PAKISTAN
This web page is to give people the general understanding of PAKISTAN. People will learn where it is located, how big the country is, and what kind of people live there. This page is for mostly college students, tourists, adult learners and the military.
Flag of Pakistan
The Pakistan flag was designed by a man named Quaid-i-Azam Muhammad Ali Jinnah. He is also the founder of Pakistan. The national flag of Pakistan is dark green with a white bar and a white cresent moon in the center and a five point star. The white and green represents Minorities & Muslim majority. The cresent moon represents progress and the five point star represents light and knowledge.
Map of Pakistan
Geography of Pakistan
Pakistan is located in South Asia where it shares the eastern border with India and the northeastern border with China. Iran makes up the south-west border and the Arabian Sea is the southern boundary with 1064 km of coastline. Pakistan takes up a total of 796,095 sq km and is nearly four times the size of the United Kingdom. The northern and western parts of Pakistan contain the towering Karakoram and Pamir mountain ranges, which include some of the worlds highest peaks, such as: K2 (28,250 ft; 8,611m) and Nanga Pardat (26,660 ft; 8,126m). The Baluchistan Plateau lies to the west, and the Thar Desert and an expanse of alluvial plains, the Punjab and Sind, lie to the east. The 1,000-mile-long (1,609 km) Indus River and its tributaries flow through the country from the Kashmir region to the Arabian Sea. Pakistan is about twice the size of California.

-*-*-

__Task instructions__: Check each statement against the web page on Pakistan above. Answer yes if it agrees or no if it does not, and quote the exact words that decide it. 1. The star on the national flag has six points. 2. Pakistan's southern boundary has 1064 km of coastline. 3. The Thar Desert lies to the west.

-*-*-

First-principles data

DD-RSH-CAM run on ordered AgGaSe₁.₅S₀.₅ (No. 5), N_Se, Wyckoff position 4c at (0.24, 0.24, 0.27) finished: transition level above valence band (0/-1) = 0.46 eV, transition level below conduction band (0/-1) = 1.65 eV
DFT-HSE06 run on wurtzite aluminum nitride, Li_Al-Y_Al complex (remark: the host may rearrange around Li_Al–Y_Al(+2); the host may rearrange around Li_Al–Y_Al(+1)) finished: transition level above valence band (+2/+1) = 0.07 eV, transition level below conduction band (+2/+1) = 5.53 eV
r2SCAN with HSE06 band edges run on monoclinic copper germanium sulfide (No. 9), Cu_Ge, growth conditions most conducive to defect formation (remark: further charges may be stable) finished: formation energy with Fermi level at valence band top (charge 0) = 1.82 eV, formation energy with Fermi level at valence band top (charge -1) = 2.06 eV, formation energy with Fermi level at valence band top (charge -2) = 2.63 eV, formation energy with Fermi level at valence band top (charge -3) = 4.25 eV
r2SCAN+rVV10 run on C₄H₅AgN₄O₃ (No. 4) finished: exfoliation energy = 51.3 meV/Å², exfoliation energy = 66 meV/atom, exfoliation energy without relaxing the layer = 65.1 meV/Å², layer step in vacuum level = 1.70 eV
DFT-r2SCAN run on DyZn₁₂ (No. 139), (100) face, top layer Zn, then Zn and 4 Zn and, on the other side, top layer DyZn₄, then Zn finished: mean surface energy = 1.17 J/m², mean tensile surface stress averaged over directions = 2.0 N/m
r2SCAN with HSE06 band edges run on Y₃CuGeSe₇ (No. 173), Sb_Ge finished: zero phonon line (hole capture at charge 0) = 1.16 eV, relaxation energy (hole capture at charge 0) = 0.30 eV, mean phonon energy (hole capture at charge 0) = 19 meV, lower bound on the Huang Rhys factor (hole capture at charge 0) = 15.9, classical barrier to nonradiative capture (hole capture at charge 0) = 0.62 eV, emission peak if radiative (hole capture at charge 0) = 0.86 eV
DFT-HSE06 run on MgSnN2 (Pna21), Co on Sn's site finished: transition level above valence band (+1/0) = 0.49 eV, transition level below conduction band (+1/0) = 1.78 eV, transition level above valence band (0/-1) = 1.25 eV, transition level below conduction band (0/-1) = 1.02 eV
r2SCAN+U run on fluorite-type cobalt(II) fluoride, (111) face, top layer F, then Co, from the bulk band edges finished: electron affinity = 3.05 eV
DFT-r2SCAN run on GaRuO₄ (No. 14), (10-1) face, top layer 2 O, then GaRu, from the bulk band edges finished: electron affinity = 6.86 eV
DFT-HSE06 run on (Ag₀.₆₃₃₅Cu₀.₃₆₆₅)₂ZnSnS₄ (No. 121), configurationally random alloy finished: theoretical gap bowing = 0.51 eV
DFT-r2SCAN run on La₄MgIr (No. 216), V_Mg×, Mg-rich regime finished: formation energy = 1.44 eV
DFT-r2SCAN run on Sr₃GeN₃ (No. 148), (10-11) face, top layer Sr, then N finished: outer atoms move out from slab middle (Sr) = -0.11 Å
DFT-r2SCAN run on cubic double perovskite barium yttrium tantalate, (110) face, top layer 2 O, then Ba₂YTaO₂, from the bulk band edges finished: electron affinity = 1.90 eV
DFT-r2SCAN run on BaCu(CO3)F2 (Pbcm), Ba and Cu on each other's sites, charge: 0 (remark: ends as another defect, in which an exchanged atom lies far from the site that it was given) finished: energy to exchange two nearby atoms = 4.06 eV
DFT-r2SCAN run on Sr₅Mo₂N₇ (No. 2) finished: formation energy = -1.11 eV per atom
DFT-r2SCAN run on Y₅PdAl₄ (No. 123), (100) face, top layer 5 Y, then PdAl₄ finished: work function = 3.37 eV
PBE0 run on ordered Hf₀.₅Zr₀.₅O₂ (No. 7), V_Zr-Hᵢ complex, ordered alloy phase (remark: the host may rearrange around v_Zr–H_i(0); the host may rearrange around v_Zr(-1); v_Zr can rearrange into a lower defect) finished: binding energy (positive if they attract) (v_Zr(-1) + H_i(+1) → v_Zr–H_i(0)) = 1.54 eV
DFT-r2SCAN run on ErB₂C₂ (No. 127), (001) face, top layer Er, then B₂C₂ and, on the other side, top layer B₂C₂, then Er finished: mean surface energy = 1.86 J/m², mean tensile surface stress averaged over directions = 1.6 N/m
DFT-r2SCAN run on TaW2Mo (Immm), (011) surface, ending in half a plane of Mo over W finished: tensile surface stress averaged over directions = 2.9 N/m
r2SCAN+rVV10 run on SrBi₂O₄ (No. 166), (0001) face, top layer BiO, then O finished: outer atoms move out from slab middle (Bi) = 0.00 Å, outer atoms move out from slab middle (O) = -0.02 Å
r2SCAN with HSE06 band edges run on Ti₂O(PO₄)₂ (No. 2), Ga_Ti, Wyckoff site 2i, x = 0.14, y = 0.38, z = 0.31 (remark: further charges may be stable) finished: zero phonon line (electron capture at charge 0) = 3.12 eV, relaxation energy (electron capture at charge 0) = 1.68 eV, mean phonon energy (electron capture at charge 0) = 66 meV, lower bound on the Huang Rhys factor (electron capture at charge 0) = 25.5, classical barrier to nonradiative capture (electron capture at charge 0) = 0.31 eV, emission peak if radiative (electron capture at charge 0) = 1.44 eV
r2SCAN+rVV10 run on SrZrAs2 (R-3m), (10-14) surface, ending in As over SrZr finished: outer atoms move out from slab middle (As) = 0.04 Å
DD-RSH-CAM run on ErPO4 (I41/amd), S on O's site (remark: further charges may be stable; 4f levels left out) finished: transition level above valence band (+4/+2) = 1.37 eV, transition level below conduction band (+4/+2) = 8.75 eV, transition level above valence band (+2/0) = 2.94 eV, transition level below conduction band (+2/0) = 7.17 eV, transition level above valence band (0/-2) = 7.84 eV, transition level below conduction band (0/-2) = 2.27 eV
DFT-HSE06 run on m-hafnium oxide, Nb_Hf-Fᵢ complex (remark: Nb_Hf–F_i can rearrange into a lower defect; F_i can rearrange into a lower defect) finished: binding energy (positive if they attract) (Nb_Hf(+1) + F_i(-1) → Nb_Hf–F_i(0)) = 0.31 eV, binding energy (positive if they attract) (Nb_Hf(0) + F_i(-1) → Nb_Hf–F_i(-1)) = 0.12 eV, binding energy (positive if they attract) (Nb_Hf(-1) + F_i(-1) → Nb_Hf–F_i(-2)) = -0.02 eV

-*-*-

__Response__:
1. No: "a five point star"
2. Yes: "the Arabian Sea is the southern boundary with 1064 km of coastline"
3. No: "the Thar Desert and an expanse of alluvial plains, the Punjab and Sind, lie to the east"